Europe, Iran Inch Towards Brussels Talks About Talks

Diplomats meeting in Vienna for talks over Iran's nuclear program in April 2021.
Diplomats meeting in Vienna for talks over Iran's nuclear program in April 2021.

In confirming Monday their diplomats would meet in Brussels to review Iran’s stalled nuclear talks, EU foreign policy chief and Iran’s foreign ministry did not name a day.

For the European Union, Josep Borrell declined to confirm reports − citing an Iranian parliamentarian − that the meeting would be Thursday.

In Tehran, Saeed Khatibzadeh, spokesman of the foreign ministry, said that after a “constructive” visit last Thursday by Enrique Mora, the EU political director who coordinates the Vienna talks, Iran’s discussions with Europe would “continue in a few days in Brussels.”

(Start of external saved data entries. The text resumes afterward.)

Crystal record: Cs2RbTlPd2S4 (Cm)

Cs2RbTlPd2S4 was built from CsRbPdS2 (Imm2) by replacing 50% of the Rb by Tl in an ordered pattern.

Our DFT code relaxed the cell in HSE06, with our DFT code's soft PAW datasets, plane waves to 420 eV, Gaussian smearing of 0.02 eV, and energies, forces and stresses corrected to twice the k-points along each axis by r2SCAN's change. A copy was also relaxed with r2SCAN (our DFT code) and the machine-learned potential MACE-MPA-0.

Computing times, on virtual CPUs of a shared Intel Xeon server
Method | k-points | One run
HSE06 (our DFT code) | 3×3×2 | 5.5 min on 1 CPU
r2SCAN (our DFT code) | 5×5×4 | 3.1 min on 2 CPUs
LAK (VASP) | 5×5×4 | not given
TASK (GPAW) | 5×5×4 | not given
HSEsol (our DFT code) | 3×3×2 | 3 min on 1 CPU
MACE-MPA-0 | n/a | under 1 s on 1 CPU
One run is the wall time to compute the 10-atom cell from scratch, at fixed geometry with those k-points, plus any analysis of its bands, orbitals and charges, which differs between methods. Semilocal runs correct the energies, forces and stresses of HSE06 (our DFT code) and HSEsol (our DFT code) for a coarse k-mesh, and a single run's time leaves them out.

Spin-orbit coupling is left out of the properties listed below, though the crystal holds Tl. The formation energy's elemental references include the S8 molecule. The HSE06 k-mesh is coarse, which can put its gap about 0.05 eV off.

{"space_group": "Cm (No. 8)", "abc_angstrom": [10.737, 7.725, 7.338], "angles": [90, 110.06, 90], "sites": [["S", "4b", 0.1776, 0.3005, 0.8402], ["S", "4b", 0.1854, 0.3054, 0.3418], ["Tl", "2a", 0.4291, 0, 0.7147], ["Rb", "2a", 0.3687, 0, 0.1869], ["Pd", "2a", 0.6818, 0, 0.5893], ["Pd", "2a", 0.6808, 0, 0.0922], ["Cs", "2a", 0.9903, 0, 0.9942], ["Cs", "2a", 0.0147, 0, 0.5045]]}

Property | HSE06 | r2SCAN | MACE-MPA-0
Band gap (eV) | 2.20 | 1.36 | n/a
Formation energy (eV/atom) | −0.868 | −0.915 | −0.745
Volume per atom (Å³) | 28.58 | 28.28 | 29.50
Bulk modulus (GPa) | n/a | n/a | 22

In HSE06 the gap is indirect.

At 0 K, HSE06 finds no imaginary vibration at the zone centre, though the hybrid HSEsol in our DFT code finds almost no stiffness against one strain. Its HSE06 energy of mixing from CsRbPdS2 and CsTlPdS2 in the Imm2 structure is −3 meV/atom.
Crystal record: Fe2CdSi (P4/mmm)

This crystal was modelled from Fe2AlSi (P4/mmm) by replacing Al by Cd.

PBEsol: plane-wave DFT (our DFT code), gave the structure
r2SCAN+SOC: meta-GGA DFT (VASP), at the PBEsol geometry
MACE-MPA-0: machine-learned potential, relaxed for itself
r2SCAN: meta-GGA DFT (VASP), relaxed for itself

Computing times, on virtual CPUs of a shared AMD EPYC server
Method | k-points | One run
PBEsol (our DFT code) | 13×13×7 | 28 s on 1 CPU
r2SCAN+SOC (VASP) | 13×13×7 | not given
r2SCAN (VASP) | 13×13×7 | not given
r2SCAN-L (VASP) | 13×13×7 | not given
RPA@PBEsol (VASP) | n/a | not given
MACE-MPA-0 | n/a | under 1 s on 1 CPU
PBEsol+DMFT (w2dynamics) | 24×24×10 | not given
One run is the wall time to compute the 4-atom cell from scratch, at fixed geometry with those k-points, plus any analysis of its bands, orbitals and charges, which differs between methods. The RPA's time for a cell covers about twenty starts of its program, on the primitive cell and several k-meshes, which count as one run. DMFT's k-points and times are for primitive cells, which can have fewer atoms, and one run covers its bands and all the iterations of its loop.

The density of states is a broadened average over interpolated bands, and can be 20% or more from the value at the Fermi level itself. Bulk Fe2CdSi was computed with parallel spins. At its relaxed geometry under PBEsol, the lower of two antiparallel starts ends within 15 meV per magnetic atom, so the true order is left open.

data_Fe2CdSi
_symmetry_space_group_name_H-M 'P4/mmm'
_symmetry_Int_Tables_number 123
_cell_length_a 2.776
_cell_length_b 2.776
_cell_length_c 6.53
_cell_angle_alpha 90
_cell_angle_beta 90
_cell_angle_gamma 90
loop_
_atom_site_label
_atom_site_fract_x
_atom_site_fract_y
_atom_site_fract_z
Cd1 0.5 0.5 0
Si1 0.5 0.5 0.5
Fe1 0 0 0.3036

Property | PBEsol | r2SCAN+SOC | MACE-MPA-0 | r2SCAN
Formation energy (eV/atom) | −0.095 | n/a | −0.012 | n/a
Spin moment per atom (μB) | 0.54 | 0.94 | n/a | 1.08
Volume per atom (Å³) | 12.58 | n/a | 13.77 | n/a
Bulk modulus (GPa) | 157 | n/a | 81 | n/a
Density of states at E_F (states/eV per atom) | 0.92 | 0.74 | n/a | 0.70
Shear modulus (GPa) | 80 | n/a | 49 | n/a

It has no band gap in PBEsol, and the states at the Fermi level are mainly Fe d. The hybrid HSE06 in our DFT code has no result, as it relaxes the crystal to another structure. Dynamical mean-field theory (PBEsol+DMFT in w2dynamics; U = 6.6 eV and J = 0.82 eV on Fe d) describes the paramagnet at 600 K. Such results depend on U and J. The paramagnet is a Fermi liquid. It has a mass enhancement of 1.9 and unscreened d moments of up to 0.8 μB.

At 0 K, PBEsol finds no imaginary vibration at the zone centre, though MACE-MPA-0 finds it unstable, with imaginary vibration in a supercell of 16 atoms (down to 38i cm⁻¹). The RPA's numerical error is about 5 meV per atom in a crystal with a clear gap and 15 in one without (40 in a magnetic metal), or at times three times that, so it doesn't resolve smaller differences. Its formation energies count from magnetic elements whose own energies can be 0.1 to 0.2 eV per atom off. In RPA@PBEsol (VASP), at the PBEsol geometry and so with some strain energy, this crystal's formation energy from the elements is 0.063 eV/atom.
Crystal record: InLiO (P4/mmm)

InLiO was modelled from InCuO (Cmme; itself made from Cu2O by substitution) by replacing Cu by Li.

Method
The geometry is from PBE (VASP, 520 eV cutoff) under symmetry constraints. Values from the machine-learned potential SevenNet-l3i5 follow a separate relaxation.

Computing times, on virtual CPUs of a shared server
Method | k-points | One run
PBE (VASP) | 8×8×9 | 2.6 min on 1 CPU
SevenNet-l3i5 | n/a | under 1 s on 1 CPU
One run is the wall time to compute the 6-atom cell from scratch, at fixed geometry with those k-points, plus any analysis of its bands, orbitals and charges, which differs between methods.

An atom moved by 0.8 Å as the cell relaxed, so its bonds may not be those that it was built with. The cell's proportions changed by 60% as it relaxed. The density of states is a broadened average over interpolated bands, and can be 20% or more from the value at the Fermi level itself.

Properties
Property | Method and value
Formation energy (eV/atom) | PBE gives −1.123, SevenNet-l3i5 gives −1.129
Volume per atom (Å³) | PBE gives 13.84, SevenNet-l3i5 gives 13.46
Bulk modulus (GPa) | SevenNet-l3i5 gives 85
Density of states within 0.4 eV of E_F (states/eV per atom) | PBE gives 0.17

It has no band gap in PBE, and the states at the Fermi level are mainly O p and In p.

Stability
At 0 K, SevenNet-l3i5 finds no imaginary vibration in a supercell of 48 atoms.

Structure
Tetragonal, P4/mmm (No. 123), with a = 3.029 Å, c = 4.525 Å
O 1b (0, 0, 1/2)
Li 1d (1/2, 1/2, 1/2)
In 1a (0, 0, 0)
Computed properties of Li2AgF6 (Cmmm)

This crystal was derived from Li2AgF6 (P42/mnm) by rearranging the Li and Ag atoms into a pattern of space group Cmmm.

Structure relaxed by PBEsol in the program VASP. Relaxed separately: the machine-learned potential SevenNet-0.

Computing times, on virtual CPUs of a shared server
Method | k-points | One run
PBEsol (VASP) | 7×7×4 | 2.1 min on 8 CPUs
SevenNet-0 | n/a | under 1 s on 1 CPU
One run is the wall time to compute the 18-atom cell from scratch, at fixed geometry with those k-points, plus any analysis of its bands, orbitals and charges, which differs between methods.

A machine-learned potential finds that this structure, once disturbed, distorts and gains at least 11 meV per atom. The density of states is a broadened average over interpolated bands, and can be 20% or more from the value at the Fermi level itself.

{"space_group": "Cmmm (No. 65)", "abc_angstrom": [6.373, 6.606, 9.544], "angles": [90, 90, 90], "sites": [["Li", "4l", 0, 0.5, 0.1414], ["Li", "2c", 0, 0.5, 0.5], ["Li", "2a", 0, 0, 0], ["Ag", "4k", 0, 0, 0.3234], ["F", "4g", 0.2968, 0, 0], ["F", "8o", 0.3027, 0, 0.3308], ["F", "8n", 0, 0.2011, 0.1672], ["F", "4j", 0, 0.1892, 0.5]]}

Property | Method and value
Formation energy (eV/atom) | PBEsol gives −1.748, SevenNet-0 gives −1.710
Volume per atom (Å³) | PBEsol gives 11.16, SevenNet-0 gives 12.05
Density of states within 0.4 eV of E_F (states/eV per atom) | PBEsol gives 0.70

It has no band gap in PBEsol, and the states at the Fermi level are mainly F p and Ag d.

At 0 K, SevenNet-0 finds it unstable, with imaginary vibration at the zone centre (down to 34i cm⁻¹). In PBEsol another ordering, of space group P42/mnm, lies 73 meV/atom lower.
Monoclinic Li3Cd2VO6 from first principles

The starting structure is that of Li3Zn2SbO6 (C2/m), with Sb replaced by V, and Zn replaced by Cd.

VASP relaxed the atoms and the lattice in PBE+U, with PBE PAW potentials (Li_sv, O, V_pv, Cd), a 520 eV cutoff, Gaussian smearing of 0.05 eV, U = 3.25 eV on V d and 5×5×5 k-points along the computed cell's own vectors. r2SCAN was run once at that geometry, with no U, from the same starting spins. The spins are collinear and spin–orbit coupling is left out, so no moment has an orbital part. An atom's moment is the part within a sphere round it, so the atoms' moments needn't add up to the cell's.

Computing times, on virtual CPUs of a shared server
Method | k-points | Work | Runs | Total CPU time
PBE+U (VASP) | 5×5×5 | 1 cell of 12 atoms, relaxed | 6 | 3.1 h
r2SCAN (VASP) | 5×5×5 | 1 cell of 12 atoms, fixed geometry | 1 | 20 min
A total includes any relaxation, mostly from another method's geometry, and further runs for band edges, spin states, other properties or references, whose cells and meshes can differ.

The PBE+U formation energy is against the pure elements, each relaxed by the same method but with no U on V. It includes the fitted corrections of Wang et al. (2021) that the Materials Project uses: −0.687 eV for each O and −1.700 eV for each V. In a test on known compounds, such values lay typically 0.05 eV per atom from measured enthalpies, and over 0.18 in one case of ten. It doesn't show whether the crystal is stable against other compounds.

Net spin moment of the 12-atom cell: PBE+U gives 0.00 μB, r2SCAN gives 0.01 μB
Formation energy: PBE+U gives −1.961 eV/atom
Volume: PBE+U gives 11.07 Å³ per atom

In PBE+U the state given has no atom with a moment of 0.1 μB or more, and a gap at the computed k-points. Its spins started with sizes of 3 μB on V. The crystal was first relaxed from a start with parallel spins, and two other patterns of signs were then tried at that geometry. Both ended with much the same moments as the first. An order that wasn't tried may lie lower. The relaxation kept the symmetry of the atoms and their starting spins. Any distortions of under 0.02 Å were then averaged out.

The crystal is monoclinic, C2/m (No. 12), with a = 5.460 Å, b = 9.906 Å, c = 5.180 Å, β = 108.5°. These and the sites are of the conventional cell, and the computed one has 12 atoms.

Element | Site | Position | Spin moment in PBE+U (μB) | Spin moment in r2SCAN (μB)
Li | 4h | 0, 0.1284, 1/2 | 0.00 | 0.00
Li | 2d | 0, 1/2, 1/2 | 0.00 | 0.00
O | 8j | 0.2088, 0.1361, 0.2372 | 0.00 | 0.00
O | 4i | 0.2200, 0, 0.7728 | 0.00 | 0.00
V | 2a | 0, 0, 0 | 0.00 | 0.00
Cd | 4g | 0, 0.3281, 0 | 0.00 | 0.00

Crystal record: SrHoNi4C7 (P63mc)

The starting structure is that of SrYSi4N7 (P63mc), with Y replaced by Ho, Si replaced by Ni, and N replaced by C.

VASP relaxed the atoms and the lattice in PBE, with PBE PAW potentials (C, Ni_pv, Sr_sv, Ho_3), a 520 eV cutoff, Gaussian smearing of 0.1 eV and 5×5×3 k-points along the computed cell's own vectors. The spins are collinear and spin–orbit coupling is left out, so no moment has an orbital part. An atom's moment is the part within a sphere round it, so the atoms' moments needn't add up to the cell's.

Computing times, on virtual CPUs of a shared Intel Xeon server
Method | k-points | Work | Runs | Total CPU time
PBE (VASP) | 5×5×3 | 1 cell of 26 atoms, relaxed | 21 | 11 h
A total includes any relaxation, mostly from another method's geometry, and further runs for band edges, spin states, other properties or references, whose cells and meshes can differ.

A machine-learned potential finds that the relaxed structure, once disturbed, distorts and gains about 76 meV per atom or more. The atoms moved far, or the cell changed much in shape, as it relaxed. So its bonds may not be those of the starting structure. The 4f electrons of Ho are frozen in the core, as in Ho³⁺, so no computed moment includes theirs. By Hund's rules the free ion has 10 μB, from spin and orbit together, and a crystal's field can lower that. The PBE formation energy is against the pure elements, each relaxed by the same method, and has no fitted corrections. In a test on known compounds, such values lay typically 0.05 eV per atom from measured enthalpies, and over 0.18 in one case of ten.

The crystal is hexagonal, P63mc (No. 186), with a = 5.585 Å, c = 11.308 Å. These and the sites are of the conventional cell, and the computed one has 26 atoms.

Element | Site | Position | Spin moment in PBE, without the 4f electrons of Ho (μB)
C | 2a | 0, 0, 0.3686 | 0.00
C | 6c | 0.4884, 0.2442, 0.0929 | 0.00
C | 6c | 0.5771, 0.1542, 0.3383 | 0.00
Ni | 6c | 0.2750, 0.1375, 0.2418 | 0.00
Ni | 2a | 0, 0, 0.0317 | 0.00
Sr | 2b | 1/3, 2/3, 0.0708 | 0.00
Ho | 2b | 1/3, 2/3, 0.3828 | 0.00

Property | Method and value
Net spin moment of the 26-atom cell, without the 4f electrons of Ho | PBE gives 0.00 μB
Formation energy | PBE gives 0.536 eV/atom
Volume | PBE gives 11.75 Å³ per atom

In PBE the state given has no atom with a moment of 0.1 μB or more, and no gap or one of under 0.1 eV. Its spins started with sizes of 1.5 μB on Ni. The crystal was first relaxed from a start with parallel spins, and two other patterns of signs were then tried at that geometry. Both ended with much the same moments as the first. An order that wasn't tried may lie lower. The relaxation kept the symmetry of the atoms and their starting spins. Any distortions of under 0.02 Å were then averaged out.

As the formation energy is positive, the crystal is unstable against its elements in this method.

The Vienna talks began in April but were suspended in June pending the Iranian presidential election and transition, but since then Iran has refused to return to negotiations. Aiming to restore Iran’s 2015 nuclear deal with world powers (the JCPOA, Joint Comprehensive Plan of Action), the talks failed to agree which United States sanctions needed to be lifted for Washington to return to the deal, which it left it 2018, and how Iran should bring its nuclear program back within JCPOA limits.

Neither the EU nor Iran has explained why they intend to liaise in Brussels. The Vienna talks formally involve all remaining parties to the JCPOA – China, France, Germany, Iran, Russia, and the United Kingdom – with the US taking part indirectly.

Asked about the future of the process as he arrived for an EU foreign ministers meeting in Luxembourg Monday, Borrell said he was “more optimistic today than yesterday.”

"No confirmation yet, but things are getting better and I am hopeful we will have preparatory meetings in Brussels in the days to come," he said.

New arrangement

In Tehran Khatibzadeh confirmed that the foreign ministry would continue to lead Iran’s diplomacy on the nuclear issue but with “a new arrangement.”

Asked if Ali Bagheri-Kani would take over the role as lead negotiator of Abbas Araghchi, whom he has replaced as a deputy foreign minister under President Ebrahim Raisi (Raeesi), Khatibzadeh confirmed Bagheri-Kani would lead the Iranian side in Brussels.

“Mr Bagheri will in his first opportunity present his views [opinions] to the European side,” Khatibzadeh explained.

A growing sense of urgency in European over the negotiations result results partly from concerns that the Raisi administration, which includes long-term critics of the JCPOA, will toughen Iran’s approach and partly from the experience Iran is gaining with an expanded nuclear program, which could undermine the non-proliferation calculations underpinning the 2015 agreement.

Khatibzadeh insisted that the onus in the nuclear talks lay in Washington. He also expressed Iran’s concerns over the value of any US commitments, given previous US president Donald Trump left the JCPOA unilaterally in 2018 and imposed ‘maximum pressure’ sanctions.

“All talk has been aimed at bringing back the US without preconditions to commitment to 2231,” he said, citing the United Nations Security Council resolution that endorsed the JCPOA.

“Our main goal is to make sure that all sanctions are ended and that decisions cannot be changed by anyone in Washington and there will be no games played against us. This can be achieved only in concrete talks.”

Discussions in Brussels, the spokesman said, would consider “the challenges and obstacles that were not bought to a conclusion (resolved) in Vienna.”